No it’s not. You quoted the reason yourself in the last post before this one. The teams is not nested in the implicit parallel region (which means it is not nested inside “no” parallel region), and it is not nested in a target region. Thus, it is not legal. OpenMP 5.2, page 339, 4-7:
A teams region must be strictly nested either within the implicit parallel region
that surrounds the wholeOpenMP program or within a target region. If a teams
construct is nested within a target construct, that target construct must contain
no statements, declarations or directives outside of the teams construct.
If you do not believe me, ask the OpenMP standard lawyer of your confidence.
// test.c
#include <stdio.h>
#include <omp.h>
int main() {
int outer = 0, inner = 0;
#pragma omp parallel
{
#pragma omp atomic
++outer;
#pragma omp parallel
{
#pragma omp atomic
++inner;
}
}
printf("Outer %i,inner: %i, max active levels: %i\n", outer, inner, omp_get_max_active_levels());
}
> clang -fopenmp -O3 test.c
> ./a.out
Outer 96,inner: 96, max active levels: 1
> OMP_NUM_THREADS=32,6 ./a.out
Outer 32,inner: 192, max active levels: 2147483647
You can also set the max active level ICV via the setter.
I take that option
This is really a good conversation. Thank you all for your replies.
Most of the technical parts, right now I didn’t get.
In summary, 1) Yes, it is possible to run one part of the code on one accelerator card, and another part on another type of card using clang+OpenMP.
2) Yes, it is also possible to run the same code on different targets.
Will it be possible to show a toy example to achieve these? And a place from where I can start learning?
Thanks again.
Correct.
Toy example to show same code on different/all devices:
#include <omp.h>
#include <stdio.h>
struct Info {
int NumTeams;
int NumThreads;
int Device;
};
int main() {
int ND = omp_get_num_devices();
struct Info *Infos = (struct Info *) calloc(sizeof(Infos[0]), ND);
for (int d = 0; d < ND; ++d) {
#pragma omp target teams device(d) map(from:Infos[d:1])
{
#pragma omp parallel
{
if (omp_get_thread_num() == 0)
if (omp_get_team_num() == 0)
Infos[d] = {omp_get_num_teams(), omp_get_num_threads(), d};
}
}
}
for (int d = 0; d < ND; ++d)
printf("Device %d: %d teams of %d threads\n", Infos[d].Device, Infos[d].NumTeams, Infos[d].NumThreads);
}
The machine:
llvm-omp-device-info | grep "Product Name"
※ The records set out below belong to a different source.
Relaxed structures: InGaS3

In InGaS3, every S atom was replaced by O, Se or Te. Each began in the structure of InGaS3, and the atoms and the lattice relaxed within its symmetry.

InGaS3 (C2/m), unstable to distortion according to a learned potential, relaxed in PBEsol (VASP):
{"group": "C2/m", "cell": {"a": 15.519, "b": 3.795, "c": 7.326, "beta": 103.18}, "sites": [["Ga", "4i", 0.171, 0.5, 0.3144], ["In", "4i", 0.0884, 0, 0.8105], ["S", "4i", 0.0112, 0.5, 0.2616], ["S", "4i", 0.1713, 0, 0.5517], ["S", "4i", 0.1907, 0, 0.1207]]}

InGaTe3 (C2/m), unstable to distortion according to a learned potential, relaxed in PBEsol (VASP):
{"group": "C2/m", "cell": {"a": 18.062, "b": 4.301, "c": 8.11, "beta": 104.04}, "sites": [["Ga", "4i", 0.1847, 0.5, 0.3148], ["In", "4i", 0.0882, 0, 0.8156], ["Te", "4i", 0.0116, 0.5, 0.2571], ["Te", "4i", 0.16, 0, 0.533], ["Te", "4i", 0.2069, 0, 0.1132]]}

InGaSe3 (C2/m), held on the lattice of InGaS3, relaxed in PBEsol (VASP):
{"group": "C2/m", "cell": {"a": 15.518, "b": 3.795, "c": 7.326, "beta": 103.19}, "sites": [["Ga", "4i", 0.179, 0.5, 0.3213], ["In", "4i", 0.0889, 0, 0.8437], ["Se", "4i", 0.0137, 0.5, 0.2689], ["Se", "4i", 0.1579, 0, 0.5445], ["Se", "4i", 0.212, 0, 0.1302]]}
Relaxed structures from a DFT study of gaseous GaBr3(thf); name: tribromo(tetrahydrofuran)gallium

They can include metastable forms and fragments. An ion may have rearranged or come apart. Learned potentials proposed many of the starting structures.

The neutral form of GaBr3(thf) (3 Br, 4 C, 1 Ga, 8 H and 1 O atoms, singlet), relaxed in ωB97X-D3(BJ):
17
pbc="F F F"
Ga -1.42 2.019 0.094
Br 0.24 2.914 -1.226
Br -3.39 1.554 -0.965
Br -1.498 2.794 2.241
C 0.528 -1.643 -0.547
C 1.52 -0.728 0.178
C 0.614 0.089 1.085
O -0.65 0.187 0.35
C -0.644 -0.71 -0.806
H 0.928 -2.062 -1.481
H 0.221 -2.478 0.103
H 2.283 -1.277 0.747
H 2.029 -0.066 -0.541
H 0.389 -0.41 2.038
H 0.974 1.108 1.282
H -0.497 -0.098 -1.709
H -1.628 -1.193 -0.844

The cation of GaBr3(thf) (3 Br, 4 C, 1 Ga, 8 H and 1 O atoms, charge +1, doublet), relaxed in ωB97X-D3(BJ):
17
pbc="F F F"
Ga -1.418 1.996 0.292
Br -1.624 2.912 -1.871
Br -3.566 1.322 -0.418
Br -0.962 3.103 2.164
C 0.515 -1.629 -0.571
C 1.511 -1.018 0.42
C 0.685 0.026 1.148
O -0.282 0.476 0.112
C -0.26 -0.422 -1.065
H 1.005 -2.156 -1.4
H -0.159 -2.338 -0.064
H 1.925 -1.757 1.12
H 2.351 -0.543 -0.111
H 0.093 -0.386 1.977
H 1.24 0.911 1.483
H 0.251 0.123 -1.872
H -1.303 -0.621 -1.343

The anion of GaBr3(thf) (3 Br, 4 C, 1 Ga, 8 H and 1 O atoms, charge -1, doublet), relaxed in ωB97X-D3(BJ):
17
pbc="F F F"
Ga -0.89 3.251 -0.931
Br -0.687 1.344 -2.386
Br -1.064 5.202 -2.306
Br 1.159 3.414 0.312
C 0.514 -1.659 -0.404
C 1.097 -0.506 0.445
C -0.053 -0.15 1.4
O -0.863 -1.325 1.48
C -0.912 -1.818 0.146
H 0.506 -1.418 -1.477
H 1.091 -2.588 -0.262
H 1.984 -0.837 1.008
H 1.383 0.363 -0.164
H 0.27 0.112 2.418
H -0.646 0.689 0.993
H -1.621 -1.215 -0.452
H -1.268 -2.859 0.181

The neutral form of GaBr2(thf) (2 Br, 4 C, 1 Ga, 8 H and 1 O atoms, doublet), relaxed in ωB97X-D3(BJ):
16
pbc="F F F"
Ga -2.627 -0.135 -0.182
Br -2.056 1.662 -1.586
Br -3.277 0.514 1.964
C 1.019 0.75 0.488
C 1.212 0.094 -0.897
C 0.166 -1.031 -0.943
O -0.685 -0.831 0.216
C 0.155 -0.249 1.246
H 1.969 0.942 1.007
H 0.48 1.703 0.389
H 2.224 -0.32 -1.017
H 1.043 0.822 -1.702
H 0.617 -2.031 -0.848
H -0.478 -1.005 -1.832
H -0.506 0.183 2.006
H 0.745 -1.068 1.691

The cation of GaBr2(thf) (2 Br, 4 C, 1 Ga, 8 H and 1 O atoms, charge +1, singlet), relaxed in ωB97X-D3(BJ):
16
pbc="F F F"
Ga -2.484 -0.151 0.906
Br -3.877 -0.578 -0.751
Br -2.547 0.196 3.085
C 1.566 0.554 0.073
C 1.201 -0.383 -1.083
C -0.31 -0.272 -1.159
O -0.706 -0.046 0.261
C 0.484 0.278 1.099
H 2.564 0.353 0.486
H 1.534 1.606 -0.248
H 1.501 -1.419 -0.861
H 1.667 -0.09 -2.034
H -0.83 -1.175 -1.501
H -0.657 0.604 -1.724
H 0.211 1.131 1.734
H 0.683 -0.608 1.718

The anion of GaBr2(thf) (2 Br, 4 C, 1 Ga, 8 H and 1 O atoms, charge -1, singlet), relaxed in ωB97X-D3(BJ):
16
pbc="F F F"
Ga -2.964 -0.528 -0.582
Br -1.914 1.166 -2.226
Br -3.18 1.068 1.414
C 0.673 0.864 0.598
C 1.236 0.259 -0.701
C 0.502 -1.094 -0.82
O -0.419 -1.162 0.271
C 0.115 -0.357 1.32
H 1.43 1.402 1.192
H -0.157 1.549 0.372
H 2.327 0.107 -0.637
H 1.02 0.901 -1.566
H 1.207 -1.946 -0.752
H -0.081 -1.182 -1.748
H -0.705 -0.127 2.013
H 0.911 -0.92 1.852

Product Name AMD Instinct MI250X
Product Name AMD Instinct MI250X
Product Name AMD Instinct MI250X
Product Name AMD Instinct MI250X
Product Name AMD Instinct MI250X
Product Name AMD Instinct MI250X
Product Name AMD Instinct MI250X
Product Name AMD Instinct MI250X
llvm-omp-device-info | grep "Device Name"
Device Name gfx90a
Device Name gfx90a
Device Name gfx90a
Device Name gfx90a
Device Name gfx90a
Device Name gfx90a
Device Name gfx90a
Device Name gfx90a
Compile and run:
clang -O3 -fopenmp --offload-arch=gfx90a test.c
./a.out
Device 0: 440 teams of 256 threads
Device 1: 440 teams of 256 threads
Device 2: 440 teams of 256 threads
Device 3: 440 teams of 256 threads
Device 4: 440 teams of 256 threads
Device 5: 440 teams of 256 threads
Device 6: 440 teams of 256 threads
Device 7: 440 teams of 256 threads
If you have different device types in your system, make sure llvm-omp-device-info
recognizes them. See also our FAQ (openmp.llvm.org).
Then pass all subarchitectures to --offload-arch
, e.g., sm_80,gfx906
.
Can’t say enough thanks for the head start. Let me run and understand this.